The problem?  McMaster has already given away the store.

There is absolutely no incentive for state lawmakers to change the current system because McMaster has already signed into law a massive bailout of the failed status quo.

State Senator Tom Davis – who is likely to run against McMaster in next spring’s GOP gubernatorial primary – made this point abundantly clear several months ago in a column encouraging McMaster to veto the pension bailout bill.

“I have heard this before,” Davis wrote.  “Almost always – whether it’s roads, health care, K-12 education or whatever – the legislative response to a problem is ‘let’s spend more of the taxpayers’ money now and fix the system flaws later’ … and then later never comes. Let’s not let this happen with the pension bill.”

Unfortunately, McMaster let it happen … and now he has the audacity to pretend he is going to fix the mess he’s created? 

Please …

Having already opened the floodgates and forced taxpayers to subsidize additional annual pension fund costs at a 20-to-1 ratio compared to state employees, McMaster long ago dashed any opportunity to achieve lasting changes to this system.

That makes his plan good for one thing and one thing only … campaign rhetoric.

Which appears to have been the point …

Responding to McMaster’s letter, Davis ripped his belated embrace of these long-overdue reforms as “nothing short of gubernatorial malpractice.”

“The time to get the plan reform the governor now says he wants was last session – back when public employees and retirees needed an extra $800 million per year bailout from the taxpayers to make the system solvent,” Davis said.  “That was the leverage to get the plan reform, but he gave it away by failing to veto the bill.”

Amen to that …

(Click to view)

(Via: Facebook)

This isn’t the first time Davis has called out the governor for failing to protect taxpayers.  During the debate over the state’s recently enacted gasoline tax increase, he accused McMaster of issuing a “drive-by veto” of the legislation – which denied opponents the time they needed to rally enough votes to sustain the veto.

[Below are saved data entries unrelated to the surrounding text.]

Relaxed structures: Ti3ZnN

In Ti3ZnN, a fraction x of the N atoms was replaced by C. Every composition used one cell of 15 atoms with 3 of these sites, and the atoms and the lattice relaxed.

Ti3ZnN (R-3m), relaxed in r2SCAN (our DFT code):
{"group": "R-3m", "cell": {"a": 5.779, "c": 7.076}, "sites": [["N", "3b", 0, 0, 0.5], ["Ti", "9e", 0, 0.5, 0], ["Zn", "3a", 0, 0, 0]]}

Ti3ZnN (started in R-3m), relaxed in PBEsol (Quantum ESPRESSO):
{"group": "Pm-3m", "cell": {"a": 4.058}, "sites": [["N", "1b", 0.5, 0.5, 0.5], ["Ti", "3c", 0, 0.5, 0.5], ["Zn", "1a", 0, 0, 0]]}

Ti3ZnN (R-3m), relaxed in r2SCAN+D3(BJ) (our DFT code):
{"group": "R-3m", "cell": {"a": 5.747, "c": 7.037}, "sites": [["N", "3b", 0, 0, 0.5], ["Ti", "9e", 0, 0.5, 0], ["Zn", "3a", 0, 0, 0]]}

Ti9Zn3CN2 (P-3m1), relaxed in PBEsol (Quantum ESPRESSO):
{"group": "P-3m1", "cell": {"a": 5.771, "c": 7.057}, "sites": [["C", "1b", 0, 0, 0.5], ["N", "2d", "1/3", "2/3", 0.1647], ["Ti", "3e", 0, 0.5, 0], ["Ti", "6i", 0.1674, 0.3348, 0.3324], ["Zn", "1a", 0, 0, 0], ["Zn", "2d", "1/3", "2/3", 0.6664]]}

Ti9Zn3CN2 (P-3m1), relaxed in r2SCAN+D3(BJ) (our DFT code):
{"group": "P-3m1", "cell": {"a": 5.779, "c": 7.066}, "sites": [["C", "1b", 0, 0, 0.5], ["N", "2d", "1/3", "2/3", 0.1648], ["Ti", "3e", 0, 0.5, 0], ["Ti", "6i", 0.1673, 0.3346, 0.3326], ["Zn", "1a", 0, 0, 0], ["Zn", "2d", "1/3", "2/3", 0.6665]]}

Ti9Zn3C2N (P-3m1), relaxed in PBEsol (Quantum ESPRESSO):
{"group": "P-3m1", "cell": {"a": 5.796, "c": 7.1}, "sites": [["C", "2d", "1/3", "2/3", 0.1686], ["N", "1b", 0, 0, 0.5], ["Ti", "3e", 0, 0.5, 0], ["Ti", "6i", 0.1659, 0.3319, 0.3343], ["Zn", "1a", 0, 0, 0], ["Zn", "2d", "1/3", "2/3", 0.6669]]}

Ti9Zn3C2N (P-3m1), relaxed in r2SCAN+D3(BJ) (our DFT code):
{"group": "P-3m1", "cell": {"a": 5.804, "c": 7.113}, "sites": [["C", "2d", "1/3", "2/3", 0.1686], ["N", "1b", 0, 0, 0.5], ["Ti", "3e", 0, 0.5, 0], ["Ti", "6i", 0.166, 0.3321, 0.3341], ["Zn", "1a", 0, 0, 0], ["Zn", "2d", "1/3", "2/3", 0.6669]]}

Ti3ZnC (R-3m), relaxed in r2SCAN (our DFT code):
{"group": "R-3m", "cell": {"a": 5.865, "c": 7.19}, "sites": [["C", "3b", 0, 0, 0.5], ["Ti", "9e", 0, 0.5, 0], ["Zn", "3a", 0, 0, 0]]}

Ti3ZnC (R-3m), relaxed in PBEsol (Quantum ESPRESSO):
{"group": "R-3m", "cell": {"a": 5.823, "c": 7.139}, "sites": [["C", "3b", 0, 0, 0.5], ["Ti", "9e", 0, 0.5, 0], ["Zn", "3a", 0, 0, 0]]}

Ti3ZnC (R-3m), relaxed in r2SCAN+D3(BJ) (our DFT code):
{"group": "R-3m", "cell": {"a": 5.833, "c": 7.15}, "sites": [["C", "3b", 0, 0, 0.5], ["Ti", "9e", 0, 0.5, 0], ["Zn", "3a", 0, 0, 0]]}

Was Davis correct in his assessment?  Hell yes …

What we are witnessing here is a very disturbing development, people – in fact, it’s a disturbing pattern.

Based on these decisions, it has become abundantly clear to us that Henry McMaster is more interested in running for governor than using the office for the good of the people.

South Carolina’s pension fund has been colossally mismanaged in recent years as managers appointed by former governor Nikki Haley and powerful S.C. Senate president Hugh Leatherman pursued foolhardy “alternative investment” approaches with state retirees’ money.  In addition to some questionable self-dealing, these political appointees have doled out massive bonuses to the very bureaucrats who produced some of the worst results of any large pension fund in America (at the highest price, too).

Following the lead of state treasurer Curtis Loftis we’ve been all over this issue for years … unlike the state’s supplicant mainstream media, which only recently woke up to the looming fiscal disaster.

“This entire saga is yet another sad and costly reminder of why South Carolina will never move forward,” we wrote in an expansive report back in April.  “Connected elites receive appointments that they use to enrich themselves, while politicians and media are asleep at the wheel.  And when the whole thing blows up, taxpayers get screwed over while absolutely nothing is done to fix the underlying problem.”

McMaster had a chance to change that.  He failed.